THE scheme of arrangement designed to restructure Bell Lines is to be circulated to creditors and shareholders by the examiner, Mr David Hughes of Ernst & Young, this week, according to informed industry sources.
The shareholders, led by Irish Continental Group (ICG), are expected to inject between £3 million and £5 million in new equity. The secured banking creditors, who are owed around £6 million, would not face any writeoffs but the unsecured creditors who are owed £25 million, would receive only between 20p and 40p in the pound.
The largest unsecured creditors are the hauliers, who are owed about £17 million. They are expected to receive up to 40p in the pound, as they had extended significant credit to the shipping company before it went into examinership. The trade creditors, owed £8 million, would receive 20p in the pound under the proposals.

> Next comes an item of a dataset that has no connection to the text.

at most 0.5%. We also tested leaving out the program's second, refined self-consistent run. After a Gaussian smearing of 0.1 eV, that changed the resistance by about 1% at most in 15 boundaries of elemental metals, but by 5.5% in copper's coherent twin, which reflects only 3%, and by up to 10% in compounds. With Fermi–Dirac occupations at 300 K and k-points that span 57 Å, it changed by at most 2.5% in 18 small boundaries of six compounds, which include that worst one. As a second code, SIESTA with TBtrans repeated 14 of our smaller general boundaries and faults in PBEsol, on the same structures and by the same formula. Of those, 4 had guests, and all were drawn at random. It hadn't finished 7 more. Our DFT code's whole resistance differed from SIESTA's by a median 1.0%, and by at most 19%.", "lab_check": "We found no usable measurement of what a known amount of an impurity adds to a boundary's resistance. On elemental metals' clean boundaries this method missed its lab check, as in earlier studies, since real polycrystals resisted up to several times as much. These energies haven't been compared with measurements.", "geometry": {"chosen": "At random, from the boundaries with unlike planes on the two sides that fit a small periodic cell, are turned by over 15° and lie over 10° from a symmetric one, leaving out those near Σ3 to Σ11. It stands for a general boundary, but isn't a draw from a real film's.", "lower grain": {"plane": "(1 -4 1)", "along_x": "[-1 -1 -3]"}, "upper grain": {"plane": "(-11 -4 5)", "along_x": "[-1 -1 -3]"}, "disorientation_deg": 35.4, "that_smallest_equivalent_rotation's_axis_from_the_boundary's_normal_deg": 18, "sigma": 27, "largest_strain_of_either_grain_in_the_plane_percent": 0.0, "r²SCAN_lattice_constants_A": [3.169, 3.169, 3.169]}, "guests_per_nm2": 0.78, "segregation_energy_eV": {"r²SCAN": -2.4, "PBEsol": -2.38, "RPBE": -2.25}, "resistance": {"r²SCAN": {"specific_resistance_fOhm_m2": 1.55, "conductance_per_fOhm_m2": 0.3673, "perfect_crystal's_ballistic_conductance_per_fOhm_m2": {"lower grain": 0.867, "upper grain": 0.846}, "percent_of_channels_reflected": {"lower grain": 57.6, "upper grain": 56.6}, "percent_that_must_reflect_for_want_of_a_channel_at_the_same_wavevector_of_this_cell": {"lower grain": 6.0, "upper grain": 3.0}, "change_in_the_resistance_on_every_other_k_point_percent": 0.8}, "PBEsol": {"specific_resistance_fOhm_m2": 1.45, "conductance_per_fOhm_m2": 0.3981, "perfect_crystal's_ballistic_conductance_per_fOhm_m2": {"lower grain": 0.948, "upper grain": 0.93}, "percent_of_channels_reflected": {"lower grain": 58.0, "upper grain": 57.2}, "percent_that_must_reflect_for_want_of_a_channel_at_the_same_wavevector_of_this_cell": {"lower grain": 6.0, "upper grain": 4.0}, "change_in_the_resistance_on_every_other_k_point_percent": -0.5}, "LAK": {"specific_resistance_fOhm_m2": 1.77, "conductance_per_fOhm_m2": 0.3222, "perfect_crystal's_ballistic_conductance_per_fOhm_m2": {"lower grain": 0.764, "upper grain": 0.735}, "percent_of_channels_reflected": {"lower grain": 57.8, "upper grain": 56.2}, "percent_that_must_reflect_for_want_of_a_channel_at_the_same_wavevector_of_this_cell": {"lower grain": 7.0, "upper grain": 3.0}, "change_in_the_resistance_on_every_other_k_point_percent": 1.7}, "PBEsol+SOC": {"no_result": "It ran out of memory."}}, "its_range_across_methods_as_percent_of_their_mean": 20.3, "resistivity_that_one_such_boundary_across_a_line_every_10_nm_would_add_uOhm_cm": {"r²SCAN": 15.5, "PBEsol": 14.5, "LAK": 17.7}, "the_clean_boundary": {"r²SCAN_energy_J_m2": 2.85, "specific_resistance_fOhm_m2": {"r²SCAN": 1.45, "PBEsol": 1.36, "LAK": 1.66}}, "added_resistance": {"fOhm_m2": {"r²SCAN": 0.102, "PBEsol": 0.082, "LAK": 0.113}, "as_percent_of_the_clean": {"r²SCAN": 7.1, "PBEsol": 6.0, "LAK": 6.8}, "agreement": "Every method has the resistance rise.", "fOhm_m2_on_every_other_k_point": {"r²SCAN": 0.097, "PBEsol": 0.09, "LAK": 0.118}}, "the_boundary": {"about": "In r²SCAN, against the perfect crystal with as many atoms. An atom is disturbed if its dozen or so nearest neighbours lie, as a root mean square, over 0.27 Å from their places on either side. Those counts, the distances and the holes are of the host's atoms alone. A guest's neighbours reach to 1.25 times its shortest bond to another element, allowing for the atoms' sizes.", "guests": [{"height_over_the_boundary's_plane_A": 1.4, "neighbours_A": [["W", 2.09], ["W", 2.1], ["W", 2.12], ["W", 2.16], ["W", 2.24], ["W", 2.32]], "Voronoi_volume_A3": 10.6, "Bader_charge_e": -1.66}], "the_guest_in_the_bulk": {"sort": "an added atom", "neighbours_A": [["W", 1.93], ["W", 1.93], ["W", 2.2], ["W", 2.2], ["W", 2.2], ["W", 2.2]], "Voronoi_volume_A3": 9.3, "Bader_charge_e": -1.73}, "farthest_that_a_host_atom_moved_A": 0.28, "with_the_guests": {"repeat's_area_A2": 127.8, "excess_volume_A3_per_A2": 0.34, "disturbed_atoms_per_nm2": 40.7, "thickness_of_their_layer_A": 7.3, "change_in_pairs_within_3.83_A_per_nm2": {"W–W": -10.2}, "shortest_distances_A": {"W–W": {"here": 2.54, "in_the_bulk": 2.74}}, "roomiest_hole's_distance_to_its_atoms_A": {"here": 2.13, "in_the_bulk": 1.77}}, "clean": {"repeat's_area_A2": 127.8, "excess_volume_A3_per_A2": 0.29, "disturbed_atoms_per_nm2": 37.6, "thickness_of_their_layer_A": 6.4, "change_in_pairs_within_3.83_A_per_nm2": {"W–W": -9.4}, "shortest_distances_A": {"W–W": {"here": 2.55, "in_the_bulk": 2.74}}, "roomiest_hole's_distance_to_its_atoms_A": {"here": 2.11, "in_the_bulk": 1.77}}}, "structure": {"repeat_in_the_plane_A": [[10.5103, 0.0, 0.0], [0.4777, 12.1613, 0.0]], "lower_crystal": {"fills_the_heights_below_A": -0.373, "vectors_A": [[-1.911, -4.0538, 0.0], [5.2552, 0.0, 0.0], [-2.8664, -1.126, 0.7469]], "atoms_A": [["W", 5.494, 6.081, 0.0]]}, "atoms_between_A": [["W", 2.156, 10.143, -0.015], ["W", 7.411, 10.143, -0.016], ["W", 5.494, 6.081, 0.0], ["W", 0.239, 6.081, 0.0], ["W", 8.832, 2.018, 0.015], ["W", 3.577, 2.018, 0.016], ["W", 9.801, 9.017, 0.728], ["W", 4.546, 9.015, 0.728], ["W", 7.88, 4.947, 0.757], ["W", 2.624, 4.947, 0.76], ["W", 0.711, 0.9, 0.768], ["W", 5.965, 0.9, 0.768], ["W", 6.938, 7.888, 1.464], ["W", 1.684, 7.888, 1.466], ["W", 8.831, 11.943, 1.497], ["W", 3.576, 11.94, 1.499], ["W", 5.007, 3.821, 1.508], ["W", 10.264, 3.819, 1.509], ["W", 9.324, 6.75, 2.221], ["W", 4.065, 6.748, 2.222], ["W", 5.966, 10.828, 2.23], ["W", 0.709, 10.828, 2.232], ["W", 7.389, 2.703, 2.263], ["W", 2.134, 2.7, 2.266], ["W", 8.366, 9.7, 2.956], ["W", 3.112, 9.698, 2.957], ["W", 6.443, 5.619, 2.982], ["W", 1.19, 5.617, 2.985], ["W", 4.509, 1.579, 3.015], ["W", 9.766, 1.58, 3.017], ["W", 5.519, 8.556, 3.679], ["W", 10.777, 8.557, 3.68], ["W", 8.824, 4.488, 3.753], ["W", 3.568, 4.484, 3.765], ["W", 6.911, 0.472, 3.774], ["W", 1.654, 0.47, 3.779], ["W", 7.901, 7.415, 4.411], ["W", 2.646, 7.409, 4.422], ["W", 5.94, 3.377, 4.507], ["W", 4.513, 11.521, 4.513], ["W", 9.769, 11.525, 4.514], ["W", 0.694, 3.374, 4.515], ["W", 6.95, 10.409, 5.167], ["W", 1.697, 10.407, 5.169], ["W", 5.024, 6.288, 5.206], ["W", 10.288, 6.287, 5.209], ["W", 8.294, 2.26, 5.285], ["W", 3.039, 2.25, 5.292], ["W", 9.394, 9.191, 5.808], ["W", 4.136, 9.191, 5.812], ["W", 7.407, 5.201, 5.965], ["W", 2.16, 5.19, 5.989], ["W", 5.385, 1.174, 6.032], ["W", 0.125, 1.177, 6.052], ["W", 6.538, 8.117, 6.608], ["W", 1.289, 8.11, 6.621], ["W", 9.78, 4.036, 6.758], ["W", 4.509, 4.016, 6.808], ["W", 10.665, 11.125, 7.38], ["W", 5.407, 11.136, 7.387], ["W", 8.884, 7.02, 7.403], ["W", 3.623, 6.999, 7.426], ["W", 6.814, 2.981, 7.497], ["W", 1.602, 2.951, 7.552], ["W", 7.712, 0.498, 7.585], ["W", 2.434, 0.492, 7.595], ["W", 8.053, 10.068, 7.779], ["W", 2.799, 10.057, 7.786], ["W", 5.997, 5.942, 8.167], ["W", 0.781, 5.907, 8.196], ["W", 10.531, 8.808, 8.731], ["W", 5.29, 8.816, 8.733], ["W", 8.315, 4.638, 8.839], ["W", 4.831, 1.367, 8.942], ["W", 3.096, 4.565, 8.944], ["W", 10.054, 1.377, 8.975], ["W", 6.727, 11.155, 9.684], ["W", 1.456, 11.128, 9.687], ["W", 2.717, 8.649, 9.94], ["W", 7.967, 8.663, 9.941], ["C", 9.022, 3.056, 10.031], ["W", 5.661, 4.069, 10.122], ["W", 0.394, 4.016, 10.15], ["W", 9.55, 6.524, 10.21], ["W", 4.295, 6.513, 10.222], ["W", 7.273, 1.815, 10.276], ["W", 1.969, 1.764, 10.308], ["W", 3.887, 11.575, 10.573], ["W", 9.146, 11.569, 10.61], ["W", 5.206, 9.276, 11.239], ["W", 10.463, 9.263, 11.248], ["W", 6.656, 6.876, 11.3], ["W", 1.387, 6.876, 11.305], ["W", 8.116, 4.549, 11.556], ["W", 2.854, 4.603, 11.593], ["W", 4.302, 2.288, 11.618], ["W", 9.61, 2.198, 11.839], ["W", 5.734, 0.004, 12.007], ["W", 0.981, 12.129, 12.039], ["W", 7.632, 9.802, 12.338], ["W", 2.384, 9.794, 12.34], ["W", 9.03, 7.436, 12.638], ["W", 3.779, 7.453, 12.647], ["W", 5.265, 5.104, 12.771], ["W", 10.507, 5.104, 12.79], ["W", 6.679, 2.784, 12.964], ["W", 1.455, 2.789, 12.971], ["W", 2.883, 0.485, 13.193], ["W", 8.117, 0.467, 13.219], ["W", 4.765, 10.336, 13.566], ["W", 10.023, 10.32, 13.582], ["W", 6.195, 7.968, 13.832], ["W", 0.938, 7.963, 13.845], ["W", 7.628, 5.639, 14.048], ["W", 2.374, 5.645, 14.057], ["W", 3.828, 3.319, 14.235], ["W", 9.072, 3.317, 14.251], ["W", 5.251, 1.011, 14.469], ["W", 10.521, 0.992, 14.509], ["W", 7.16, 10.834, 14.781], ["W", 1.911, 10.827, 14.793], ["W", 8.585, 8.508, 15.082], ["W", 3.327, 8.504, 15.088], ["W", 4.765, 6.177, 15.304], ["W", 10.025, 6.175, 15.311]], "upper_crystal": {"fills_the_heights_above_A": 15.402, "vectors_A": [[-5.2552, 0.0, 0.0], [-0.4777, -12.1613, 0.0], [1.4332, -2.3272, 0.249]], "atoms_A": [["W", 6.202, 3.851, 15.527]]}}, "run_times": ["relaxations of the guest in the boundary's holes, on the learned potential PET-MAD (244 atoms): 573 s on 32 vCPUs (AMD EPYC).", "r²SCAN relaxation of the boundary with its guest, in our DFT code (244 atoms): 364 s on 32 vCPUs (AMD EPYC).", "r²SCAN single points of the grains' perfect crystals, in our DFT code, 2 runs (1 atoms): 8 to 42 s each on 16 vCPUs (AMD EPYC).", "r²SCAN relaxation of the clean boundary, in our DFT code (242 atoms): 199 s on 32 vCPUs (AMD EPYC 9755).", "relaxations of the guest in the perfect crystal's holes, on the learned potential PET-MAD (145 atoms): 57 s on 32 vCPUs (AMD EPYC).", "r²SCAN relaxation of the guest in the perfect crystal, in our DFT code, 2 runs (144 to 145 atoms): 381 to 758 s each on 16 vCPUs (AMD EPYC, Intel Xeon).", "r²SCAN single point of the perfect supercell, in our DFT code (144 atoms): 247 s on 16 vCPUs (Intel Xeon).", "r²SCAN single point of the guest in the perfect crystal, in our DFT code (145 atoms): 94 s on one H100.", "r²SCAN single point of the perfect supercell, in our DFT code (144 atoms): 69 s on one H100.", "PBEsol relaxation of the bulk, in our DFT code (1 atoms): 9 s on one H200.", "PBEsol single point of the guest in the perfect crystal, in our DFT code (145 atoms): 56 s on one H100.", "PBEsol single point of the perfect supercell, in our DFT code (144 atoms): 40 s on one H100.", "RPBE relaxation of the bulk, in our DFT code (1 atoms): 7 s on one H200.", "RPBE single point of the guest in the perfect crystal, in our DFT code (145 atoms): 57 s on one H100.", "RPBE single point of the perfect supercell, in our DFT code (144 atoms): 38 s on one H100.", "r²SCAN single point of the bicrystal with its guests, in our DFT code (244 atoms): 110 s on one H100.", "PBEsol single point of the bicrystal with its guests, in our DFT code (244 atoms): 91 s on one H100.", "PBEsol single points of the grains' perfect crystals, in our DFT code (1 atoms): 43 s on 16 vCPUs (Intel Xeon).", "RPBE single point of the bicrystal with its guests, in our DFT code (244 atoms): 61 s on one H100.", "RPBE single points of the grains' perfect crystals, in our DFT code (1 atoms): 60 s on 16 vCPUs (AMD EPYC).", "r²SCAN single point of the bicrystal, in our DFT code (242 atoms): 110 s on one H100.", "PBEsol single point of the bicrystal, in our DFT code (242 atoms): 1,644 s on 32 vCPUs (AMD EPYC).", "RPBE single point of the bicrystal, in our DFT code (242 atoms): 2,799 s on 32 vCPUs (Intel Xeon).", "r²SCAN transmission in our DFT code, 2 runs (364 to 365 atoms): 568 to 618 s each on one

The restructuring envisages between 170 and 200 redundancies out of the 600 workforce. They are to be offered ex gratia payments on top of their statutory entitlements.
Most of the redundancies would occur in Britain and in continental Europe but around 70 would arise in Ireland. Most of these some 40, would be in Bell's Dublin headquarters. SIPTU is to hold a special meeting of members to decide if the union would oppose the redundancies or seek special compensation for the transfer of work to other locations.
ICG has a 25 per cent stake in Bell Lines. Two venture capital funds, NatWest Ventures and CVC Capital Partners, each have a 30 per cent stake. The management controls the remaining 15 per cent. These holdings now have little value.
Bell Lines went into examinership last February to facilitate the orderly restructuring of the company". Its financial problems were first highlighted in the middle of 1996 when ICG announced its interim results.
However, they turned out much worse than expected and earlier this year ICG wrote off its carrying interest in Bell Lines. That amounted to £1.6 million. Its share of losses amounted to £1.5 million, which indicated that Bell incurred a loss of £6 million.
Bell Lines has been experiencing trading problems on a number of fronts. In common with other freight operators on the British and European routes, it suffered from lower volumes and rates as a result of the pricing policy of the Channel Tunnel shuttle.
On top of that, its Waterford Belview terminal was hit by hurricane Lili which damaged two cranes. That crippled operations and cost it £4 million.